• AIM OF THE EXERCISE
Report how many lines of the following entries include the string "OMAD"; respond with the number alone.

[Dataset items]
>>>>>
Task: estimate the PET-OMAD-S (machine-learned potential) result for ZrOsIrAl (F-43m).
Answer: polycrystalline longitudinal sound velocity 5.175 km/s, transverse elastic wave velocity in the polycrystal 2.801 km/s and Debye temperature (elastic) 373.9 K

Task: estimate the DFT-PBEsol result for Ta3Nb5AlGaGe2 (P1).
Answer: polycrystalline longitudinal sound velocity 5.723 km/s, transverse elastic wave velocity in the polycrystal 3.252 km/s and Debye temperature (elastic) 421.4 K

Q: What does MACE-MPA-0 (machine-learned potential) give for MgHfNi4 (F-43m)?
A: The polycrystalline longitudinal sound velocity is 5.378 km/s, the transverse elastic wave velocity in the polycrystal is 2.849 km/s and the Debye temperature (elastic) is 400.0 K.

Q: What does DFT-PBEsol give for SrPdPt3Ag (R3m)?
A: The polycrystalline longitudinal sound velocity is 4.103 km/s, the transverse elastic wave velocity in the polycrystal is 2.078 km/s and the Debye temperature (elastic) is 264.5 K.

Task: estimate the SevenNet-l3i5 (machine-learned potential) result for Hf3TiCN3 (Pm-3m).
Answer: polycrystalline longitudinal sound velocity 6.379 km/s, transverse elastic wave velocity in the polycrystal 3.552 km/s and Debye temperature (elastic) 521.4 K

Task: estimate the DFT-r2SCAN result for Sc4Ru3Ir (Im-3m).
Answer: polycrystalline longitudinal sound velocity 5.417 km/s, transverse elastic wave velocity in the polycrystal 2.830 km/s and Debye temperature (elastic) 370.9 K

Task: estimate the DFT-PBEsol result for Na2YScSeS3 (Pm).
Answer: polycrystalline longitudinal sound velocity 5.196 km/s, transverse elastic wave velocity in the polycrystal 3.066 km/s and Debye temperature (elastic) 363.3 K

Q: What does DFT-PBEsol give for Ca2La2Al3GaSi4 (Cm)?
A: The polycrystalline longitudinal sound velocity is 5.860 km/s, the transverse elastic wave velocity in the polycrystal is 3.580 km/s and the Debye temperature (elastic) is 421.4 K.

Task: estimate the DFT-PBEsol result for La3Tl3S3Te2Se (Cm).
Answer: polycrystalline longitudinal sound velocity 3.009 km/s, transverse elastic wave velocity in the polycrystal 1.639 km/s and Debye temperature (elastic) 173.0 K

Task: estimate the DFT-PBEsol result for PtRh2 (Cmcm).
Answer: polycrystalline longitudinal sound velocity 5.188 km/s, transverse elastic wave velocity in the polycrystal 2.526 km/s and Debye temperature (elastic) 350.0 K

Q: What does DFT-PBEsol give for Sc6Ir3Cu2Ag (Immm)?
A: The polycrystalline longitudinal sound velocity is 4.692 km/s, the transverse elastic wave velocity in the polycrystal is 2.245 km/s and the Debye temperature (elastic) is 293.8 K.

Task: estimate the DFT-PBEsol result for LaInGaSn (Pmmm).
Answer: polycrystalline longitudinal sound velocity 3.829 km/s, transverse elastic wave velocity in the polycrystal 2.154 km/s and Debye temperature (elastic) 245.4 K

Task: estimate the PET-OMat-S (machine-learned potential) result for AuCu4Sn (F-43m).
Answer: polycrystalline longitudinal sound velocity 3.805 km/s, transverse elastic wave velocity in the polycrystal 1.702 km/s and Debye temperature (elastic) 233.8 K

Task: estimate the DFT-PBEsol result for Ca2AuIn3 (Cm).
Answer: polycrystalline longitudinal sound velocity 3.570 km/s, transverse elastic wave velocity in the polycrystal 1.955 km/s and Debye temperature (elastic) 222.6 K

Task: estimate the DFT-r2SCAN result for Mg2AgPtSb2 (P-4m2).
Answer: polycrystalline longitudinal sound velocity 4.136 km/s, transverse elastic wave velocity in the polycrystal 2.213 km/s and Debye temperature (elastic) 263.5 K

Q: What does DFT (LDA) give for ZnCdGeSe4 (I-4)?
A: The polycrystalline longitudinal sound velocity is 3.430 km/s, the transverse elastic wave velocity in the polycrystal is 1.856 km/s and the Debye temperature (elastic) is 211.5 K.

Measurements on InP (F-43m) find a transverse speed of sound of 3.1 km/s. Measurements on InP (zincblende, F-43m) find a longitudinal speed of sound of 5.13 km/s (300 K) and a Debye temperature of 321 K (0 K).
Q: What does DFT-PBEsol give for InP (P42/mnm)?
A: The polycrystalline longitudinal sound velocity is 4.447 km/s, the transverse elastic wave velocity in the polycrystal is 2.165 km/s and the Debye temperature (elastic) is 242.0 K.

Task: estimate the DFT-PBEsol result for MgCdSi2SbAs3 (P1).
Answer: polycrystalline longitudinal sound velocity 4.607 km/s, transverse elastic wave velocity in the polycrystal 2.446 km/s and Debye temperature (elastic) 278.6 K

Q: What does DFT-PBEsol give for ZrTiGe2Si2 (C2/m)?
A: The polycrystalline longitudinal sound velocity is 6.317 km/s, the transverse elastic wave velocity in the polycrystal is 3.721 km/s and the Debye temperature (elastic) is 487.8 K.

Q: What does HSE12s give for TiNbAl2 (Pmn21)?
A: The polycrystalline longitudinal sound velocity is 7.191 km/s, the transverse elastic wave velocity in the polycrystal is 4.138 km/s and the Debye temperature (elastic) is 540.8 K.

Task: estimate the PET-MAD-S 1.6 (machine-learned potential) result for W6SiAs (Pm-3).
Answer: polycrystalline longitudinal sound velocity 4.986 km/s, transverse elastic wave velocity in the polycrystal 2.787 km/s and Debye temperature (elastic) 374.6 K

Q: What does DFT-PBEsol give for YSc5Se3S3 (Cm)?
A: The polycrystalline longitudinal sound velocity is 6.149 km/s, the transverse elastic wave velocity in the polycrystal is 3.570 km/s and the Debye temperature (elastic) is 442.3 K.

Task: estimate the DFT-PBEsol result for BaSr3Cu2O4Se2 (I4mm).
Answer: polycrystalline longitudinal sound velocity 4.640 km/s, transverse elastic wave velocity in the polycrystal 2.615 km/s and Debye temperature (elastic) 331.3 K

As measured, TiNb2Mo (alloy, Im-3m) has a Debye temperature of 322 K (calorimetric, T^3 term of low-temperature heat capacity).
Task: estimate the PET-OMAD-S (machine-learned potential) result for TiNb2Mo (Fm-3m).
Answer: polycrystalline longitudinal sound velocity 4.931 km/s, transverse elastic wave velocity in the polycrystal 1.972 km/s and Debye temperature (elastic) 261.6 K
<<<<<
• RESPONSE TO THIS TASK
2